__Text passage__
▼

Thanks for the snippet Michael, it is quite useful. Now hopefully my
users won't risk to register with an already-existing email address.

However, as you said, I'd like something a bit more consistent so to
avoid bad surprises. Forking the contrib.auth is quite tempting, but
I've had bad experiences with that kind of practice in the past (I
used a patch for contrib.auth that implemented newforms instead of
oldforms, but I later realised it was buggy and had to revert to the
original version).

In fact, I'd prefer to leave what comes with Django, including contrib
apps, untouched. So that I can benefit from bug fixing and
implementation of new features done by the community.

How about hijacking the User EmailField definition with Python
setattr? Would that be possible/safe and how?

Cheers!

Julien

On Apr 7, 1:28 am, Michael <[EMAIL PROTECTED]> wrote:
> I have this style of e-mail usernames for my sites and where it might be not
> as tight as possible, I have an implementation that works.
>
> > 1) Make sure that emails are unique. According to the thread [1]
> > there's no straight forward solution other than patching Django, and I
> > hate patching Django. But maybe since that thread there's been new
> > features allowing to do that without patch?
>
> >http://groups.google.com/group/django-users/browse_thread/thread/8712...
>
> In an environment that has users register on the site, django-registration
> offers a form that checks for uniqueness of the email address. This works
> well as it stops users from registering with duplicate email addresses. The
> key next is to make sure no one who has access to add more users directly
> doesn't add someone with the same e-mail address.
>
> If this is important for you what I would recommend is pulling contrib.auth
> out of the django package into your project and customize it. Contrib apps
> are just that, apps. Just make sure all your settings.py paths point to the
> new one. You can add a few lines of code to the add_view of auth straight
> from django-registration to make sure e-mail is unique. Once you do that you
> should have unique e-mails all around and you didn't need to touch the
> django package, just use a chunk of code.
>
>
>
> > <http://groups.google.com/group/django-users/browse_thread/thread/8712...>
>
> > 2) Generate usernames automatically, since they're not really used
> > anymore but can't stay blank. For example, automatically setting a new
> > user name to "user_8371" if 8371 is the user id. How could I do that,
> > since the User class is built in Django?

▲

__About this exercise__
Answer these questions about the message on Django user email addresses:
(a) What did the patch for contrib.auth that the writer once used implement?
(b) Which package offers a form that checks that an email address is unique?
(c) What example name is given for a user whose id is 8371?

__Source material__
▼

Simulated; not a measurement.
{"formula": "YNiAl", "space_group": "P-62m", "property": "relaxed structure and ground state", "method": {"name": "r²SCANh", "program": "dft", "in_general": "The crystal is relaxed with density functional theory in a plane-wave PAW code, using r²SCANh, a hybrid of r²SCAN with a tenth of exact exchange, with spin. DFT starts from a learned potential's guess (PET-MAD or PET-OMat) where that lies near the starting structure, and from the starting structure too where the guess goes far. A few collinear magnetic orders are tried wherever a moment survives, and the relaxation keeps the starting symmetry unless such an order lowers it. All this is at 0 K, for perfectly ordered crystals, without zero-point energy, spin–orbit coupling, a Hubbard U or long-range dispersion forces. Here r²SCAN relaxes each crystal first and searches its magnetic orders. r²SCANh then relaxes it again on a coarser k-mesh, and its energy is corrected to the usual mesh by the change that r²SCAN shows between the two. That leaves an error of about 2 meV per atom in an insulator, and up to 20 in a metal. Where both functionals give a crystal no moments and a gap of over 0.15 eV, and r²SCAN shows that the coarser mesh displaces its structure, that is corrected in the same way.", "caveats": ["Elemental Ni's magnetic order and energy are in doubt, since its d orbitals have several states. In our tests in HSE06, a ferromagnet of lower symmetry lay 0.05 eV per atom below the cubic one that was compared."]}, "notes": ["r²SCANh began from r²SCAN's result, and ran on a coarser k-mesh. Its energy is corrected to the usual mesh by the change that r²SCAN shows between the two, which in a metal leaves it uncertain by 5 to 20 meV per atom.", "Elemental Ni's magnetic order and energy are in doubt, since its d orbitals have several states. In our tests in HSE06, a ferromagnet of lower symmetry lay 0.05 eV per atom below the cubic one that was compared."], "structure": {"cell": {"a": 6.96, "c": 3.866}, "sites": [["Y", "3f", 0.4167, 0, 0], ["Ni", "1a", 0, 0, 0], ["Ni", "2d", "1/3", "2/3", 0.5], ["Al", "3g", 0.7682, 0, 0.5]], "relaxed_in": "r²SCANh", "starting_structure": "a calculated one from the Materials Project", "before_relaxation": {"space_group": "P-62m", "cell": {"a": 6.938, "c": 3.888}, "sites": [["Y", "3f", 0.417, 0, 0], ["Ni", "1a", 0, 0, 0], ["Ni", "2d", "1/3", "2/3", 0.5], ["Al", "3g", 0.7675, 0, 0.5]]}}, "values": {"volume_Å3_per_atom": 18.02, "density_g_per_cm3": 5.36, "formation_energy_eV_per_atom": -0.598, "band_gap_eV": 0.0, "magnetic_order": "none"}, "notes_on_the_results": {"notes": ["Relaxed YNiAl: space group P-62m, 9 atoms in the primitive cell, 18.02 Å³ per atom, 5.36 g/cm³", "Neighbours: Y has 5 Ni (4 at 2.85 and 1 at 2.90 Å), 6 Al (2 at 3.12 and 4 at 3.17 Å) and 4 Y at 3.62 Å. Ni1 has 6 Al at 2.52 Å and 3 Y at 2.90 Å. Ni2 has 3 Al at 2.74 Å and 6 Y at 2.85 Å. Al has 4 Ni (2 at 2.52 and 2 at 2.74 Å), 2 Al at 2.79 Å and 6 Y (2 at 3.12 and 4 at 3.17 Å). The shortest Ni–Ni distance is 3.87 Å.", "Formation energy: −0.598 eV per atom, from hcp Y (space group P6_3/mmc, ferromagnetic in the lowest state that our search found in r²SCANh, unlike the real metal; the moments lower it by about 75 meV per atom), ferromagnetic fcc Ni (space group Fm-3m) and fcc Al (space group Fm-3m).", "Magnetism: no moments. No lower state with moments came from a search in r²SCAN, or from a start with high spins in r²SCANh.", "r²SCAN had relaxed the crystal to 18.05 Å³ per atom.", "Band gap (r²SCANh): none, so it is a metal."]}, "run_times": {"this_calculation": ["r²SCAN single point, 9 runs (9 atoms): from 5 s (112 k-points) to 31 s (637 k-points) on 4 vCPUs, summing to 2.0 min.", "r²SCAN relaxation, 2 runs (9 atoms, 5 steps): 35 s (637 k-points) and 37 s (270 k-points) on 4 vCPUs (Intel Xeon).", "r²SCANh single point, 3 runs (9 atoms, 112 k-points): from 64 s to 3.4 min (spin-polarised) on 16 vCPUs, summing to 7.0 min.", "r²SCANh relaxation, 3 runs (9 atoms, 112 k-points): from 3.8 min (5 steps) to 16 min (spin-polarised, 8 steps) on 16 vCPUs (Intel Xeon), summing to 34 min.", "Together these used 11 vCPU-hours."]}}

▲

__Expected answer__
(a) It implemented newforms instead of oldforms.
(b) django-registration.
(c) "user_8371".